Dawn in Titusville, Florida: There were several people enjoying the view from Rotary Riverfront Park, across from the Vehicle Assembly Building at NASA’s Kennedy Space Center (KSC). I tried my new Hoya ND400 neutral density filter and I like the way it works. If you haven’t used something similar, you should. It’s one way to make your photos stand out.
When we left and headed to Black Point, the clouds you see in the distance turned into rain, which fell off and on in spots for an hour or so. This made for “ISO 2000 light”, which means it was dim for good bird photography.

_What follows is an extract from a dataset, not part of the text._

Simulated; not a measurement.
{"film": "amorphous Ga₂O₃", "defect": "one H in an oxygen vacancy", "method": "Plane-wave PAW DFT in VASP 6.6.1, with the potentials In_d, Ga_d_GW, Zn, O and H, at 450 eV, in a periodic amorphous cell of about 72 metal atoms, made self-consistent at the one k-point (¼, ¼, ¼). Each run begins with a rough one in PBEsol, which in a charged cell gives a BRMIX warning, as it starts from neutral atoms. Every run is a single point at a structure that r²SCAN relaxed in our DFT code, in a cell that a learned potential had quenched. A defect's structure is a minimum from a search about one site. It needn't be the lowest there, nor its charge the stable one. The cell has one defect for about 100 O, and a uniform background cancels any charge. Its O are matched to the perfect film's by the least movement, which also names any vacant site, and a distance from the defect is from the nearest of that site and its H. r²SCAN and LAK are meta-GGAs, and HSE06 is a screened hybrid. A quadrupole coupling, as NMR sees it, is C_Q = eQV_zz/h, where V_zz is the largest principal value in size of the electric field gradient at the nucleus, with the atoms at rest and no spin. η is that tensor's asymmetry, from 0 to 1, and near 1 the sign of C_Q means little. Q is 2.85783 for ²H, −25.58 for ¹⁷O, 772 for ¹¹⁵In, 107 for ⁷¹Ga and 122 for ⁶⁷Zn, in mb (Pyykkö, Mol. Phys. 116, 1328, 2018), the last good to 8%. The cores are frozen, so their polarisation is left out. The atoms described are any H, any hydroxyl's O, the nearest metal to any H on metal and, where electrons are trapped, the nearby metal or pair of metals whose spheres gain most s electrons in r²SCAN. Beside an H, those must also match the metals that hold the electrons in our DFT code. In a few per cent of traps, the second metal so chosen holds little of them. If that leaves no O or no metal, the most changed one is added, which is that within 4 Å whose 1s level the defect moves most, up or down. In, Ga and Zn count as bonded to O within 2.65, 2.35 and 2.5 Å, and to H within 2.45, 2.2 and 2.25, and H to O within 1.3.", "film's_making": "The film is modelled by 8 cubic, periodic and stoichiometric cells of 180 atoms, with no surface and no hydrogen of their own. A learned potential cooled each from a melt, at 10 K/ps from 1,900 to 700 K, at no pressure. r²SCAN relaxed the cells to zero pressure, though a cube keeps a shear stress of about 1 GPa, and aged them: it put a vacancy (neutral, and +2) or a proton at each O, or a hydride beside each metal atom, relaxed, undid that and relaxed again, and kept any form that was over 0.04 eV lower with no O–O or metal–metal bond. A wider search can still find lower ones. A sputtered or ALD film isn't made so, and its structure may differ.", "known_errors": "Against PySCF's r²SCAN with all electrons in 11 small molecules, the gradients at In, Ga and Zn were on average 10 to 12% too small with the usual potentials, and 2 to 4% with semicore ones, which free the next s and p shells. With either they were about 4% too small at O, and 3% too large at H. In four cells of amorphous InGaZnO₄, semicore potentials raised In's by 10%, Ga's by 9% and Zn's by 4%. No value here is corrected for that. In five defects' cells with the usual potentials, a cutoff of 600 eV or four k-points moved an element's in r²SCAN by under 1% on average. No larger cell was tried, and no second code has repeated a film.", "lab_check": "Against seven measured couplings of Zn, Ga and O in crystalline oxides and hydroxides, r²SCAN's median miss was 20%, which misses our bar of 15%, LAK's 20% and HSE06's 18%. r²SCAN's were 20 to 26% too small at three Ga, 43% at the one Zn, and up to 17% too large at three O. With semicore potentials, which we tried afterwards, its median miss was 18%. We found none at In or H, or in a film.", "series": "Quadrupole couplings: single H atoms in oxygen vacancies in amorphous Ga₂O₃", "cell": {"name": "cell 4, site 104", "atoms_with_no_defect": "Ga72 O108", "side_Å": 12.82, "film's_density_g/cm³": 5.26}, "charge": "+1", "hydrogen_is": "H on metal", "metals_about_the_vacant_site_in_the_perfect_film": "Ga3", "atoms_within_4_Å_of_the_defect_or_described_below,_by_their_numbers_in_this_cell,_xyz_in_Å": "the vacant site: -0.29 0.00 0.15; H 179: 0.00 0.00 0.00; Ga 26: 0.86 -0.69 -1.18; Ga 65: -0.13 1.69 0.51; O 147: -2.02 0.63 0.97; Ga 32: -1.61 -1.08 1.40; O 129: 1.84 -0.66 1.64; O 158: -0.38 2.28 -1.41; O 138: 2.60 -0.25 -0.77; O 154: 0.28 1.34 2.50; O 94: -1.09 -2.65 0.60; O 83: 1.80 2.19 0.40; O 80: 0.62 0.13 -2.81; O 117: 0.57 -2.49 -1.37; O 77: -1.73 -1.28 -2.07; O 116: -0.63 -1.49 2.92; Ga 52: 2.92 0.77 1.05; Ga 54: 0.86 -0.26 3.28; O 86: -1.01 3.14 1.21; Ga 50: -1.42 -2.91 -1.24; Ga 18: -3.15 -0.08 -2.15; Ga 57: 2.61 -2.32 1.28; O 156: -3.33 1.55 -1.31; Ga 40: 0.81 2.18 -2.97; O 99: -3.43 -1.32 1.90; Ga 21: -0.81 -0.69 -3.70; Ga 56: -3.70 0.60 1.85; Ga 71: -2.08 2.87 -1.80", "nuclei": [{"nucleus": "²H of atom 179", "is": "an H on metal", "neighbours_(and_how_many_O_each_metal_has)": "Ga at 1.61 Å (3 O), Ga at 1.77 Å (5 O); nearest O at 2.33 and 2.56 Å", "C_Q_MHz": {"r²SCAN": 0.083, "LAK": 0.085, "HSE06": 0.085}, "η": {"r²SCAN": 0.42, "LAK": 0.42, "HSE06": 0.43}}, {"nucleus": "¹⁷O of atom 156", "is": "the most changed O within 4 Å", "neighbours_(and_how_many_O_each_metal_has)": "Ga at 1.84 Å (4 O), Ga at 1.85 Å (4 O), Ga at 1.88 Å (4 O)", "from_the_defect_Å": 3.72, "in_the_perfect_film": "Ga at 1.81 Å (4 O), Ga at 1.83 Å (4 O), Ga at 1.92 Å (5 O)", "moved_from_there_Å": 0.15, "in_the_perfect_film_in_r²SCAN": {"C_Q_MHz": 6.0, "η": 0.41}, "C_Q_MHz": {"r²SCAN": 6.36, "LAK": 6.01, "HSE06": 6.52}, "η": {"r²SCAN": 0.24, "LAK": 0.26, "HSE06": 0.23}}, {"nucleus": "⁷¹Ga of atom 26", "is": "the nearest metal to an H on metal", "neighbours": "O at 1.83, 1.84 and 1.85 Å; H at 1.61 Å; nearest metal Ga at 2.91 Å", "from_the_defect_Å": 1.61, "in_the_perfect_film": "O at 1.82, 1.84, 1.86 and 1.88 Å; nearest metal Ga at 2.82 Å", "moved_from_there_Å": 0.23, "in_the_perfect_film_in_r²SCAN": {"C_Q_MHz": 14.0, "η": 0.49}, "C_Q_MHz": {"r²SCAN": 6.6, "LAK": 6.7, "HSE06": 7.1}, "η": {"r²SCAN": 0.46, "LAK": 0.48, "HSE06": 0.48}}], "other_atoms_within_4_Å": {"columns": "the atom (and its neighbours), its distance from the defect in Å, C_Q in MHz in the perfect film in r²SCAN, the same here in r²SCAN, LAK and HSE06, and η here in r²SCAN", "rows": ["Ga 65 (5 O and 1 H, was 5 O) 1.74 -17.6 -15.8 -16.2 -16.1 0.49", "O 147 (Ga3) 2.02 4.90 5.85 5.54 6.01 0.51", "Ga 32 (4 O, was 5 O) 2.11 17.1 -27.5 -27.6 -28.8 0.44", "O 129 (Ga3) 2.56 5.79 5.58 5.31 5.70 0.23", "O 158 (Ga3) 2.70 6.71 6.57 6.24 6.76 0.08", "O 138 (Ga3) 2.72 4.93 3.97 3.70 4.15 0.23", "O 154 (Ga3) 2.76 -4.57 5.91 5.60 6.05 0.38", "O 94 (Ga3) 2.80 5.48 6.56 6.24 6.71 0.06", "O 83 (Ga3) 2.86 5.71 6.49 6.12 6.65 0.34", "O 80 (Ga3) 2.88 3.39 4.77 4.50 4.93 0.14", "O 117 (Ga3) 2.90 5.68 5.90 5.59 6.06 0.58", "O 77 (Ga3) 2.94 4.40 4.82 4.52 5.01 0.42", "O 116 (Ga4) 3.16 2.67 2.60 2.49 2.70 0.50", "Ga 52 (5 O, was 4 O) 3.20 -8.6 -6.1 -6.2 -6.3 0.65", "Ga 54 (5 O) 3.34 -3.3 13.3 13.4 13.6 0.32", "O 86 (Ga3) 3.40 4.85 5.36 5.03 5.55 0.05", "Ga 50 (5 O) 3.42 -10.5 -12.8 -13.1 -13.4 0.86", "Ga 18 (4 O, was 5 O) 3.67 10.8 17.4 17.6 18.1 0.25", "Ga 57 (4 O) 3.72 35.1 30.4 30.4 31.2 0.26", "Ga 40 (5 O, was 4 O) 3.77 -9.3 7.9 7.9 8.1 0.25", "O 99 (Ga3, was Ga4) 3.83 -1.84 3.38 3.15 3.52 0.77", "Ga 21 (5 O) 3.85 -29.3 -25.8 -26.0 -26.8 0.64", "Ga 56 (4 O, was 5 O) 3.86 17.1 -27.2 -27.3 -28.4 0.46", "Ga 71 (4 O) 3.91 10.4 9.5 9.6 10.1 0.59"]}, "run_times": ["r²SCAN ground state, with core levels and field gradients, in VASP, 2 runs (180 atoms): 483 to 599 s each on 16 vCPUs (Intel Xeon).", "LAK ground state, with core levels and field gradients, in VASP (180 atoms): 964 s on 16 vCPUs (AMD EPYC).", "HSE06 ground state, with core levels and field gradients, in VASP (180 atoms): 3,328 s on 16 vCPUs (Intel Xeon)."]}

It turns out that didn’t matter too much, since the birds were few and far between. We did see a few of the normal species: Anhingas, Belted Kingfishers, Cormorants, Great Blue and Little Blue Herons, Redish, Great and Snowy Egrets, Grebes, Moorhens, some unidentified ducks in the distance, and a few shore birds. The water there was very high – maybe the highest I’ve seen it. I wonder if this is related to the bird count or not?
After Black Point, we decided to try a new area and stopped by Hammock Trails. These take off in two directions from the parking area and wander through some hardwood trees as well as typical Florida pines and palms. We were hoping to see a few migrant Warblers, but had no luck. I’m not a very good birder – although I heard a few, I didn’t see a single one along these trails. I did come across this railroad track, which I thought made a good subject:
Leading to separation – Train tracks crossing Hammock Trail in Merritt Island National Wildlife Refuge. This is a Black & White conversion of a bracketed, Infra Red, Panorama
Our last stop of the day was the Visitor Center. Since our annual pass is expiring, we wanted to renew. We arrived at about 9:30. They don’t open until 10, so we wandered around for a bit.
Carolina Wren – Sighted along the boardwalk at the Merritt Island National Wildlife Refuge Visitor Center.
There wasn’t any activity at the bird feeder, but we could hear several birds on the boardwalk. We ended up seeing a Carolina Wren, a pair of Cardinals, a Black and White Warbler, and a Red Eyed Vireo, and I’m guessing there were others we didn’t see. The ranger mentioned White Eyed Vireos and we’ve seen them there in the past.
So we watched a nice sunrise, and even though the birds were scarce at a couple of areas, we ended up with some interesting avian sightings, and enjoyed being out. All in all, a very good morning.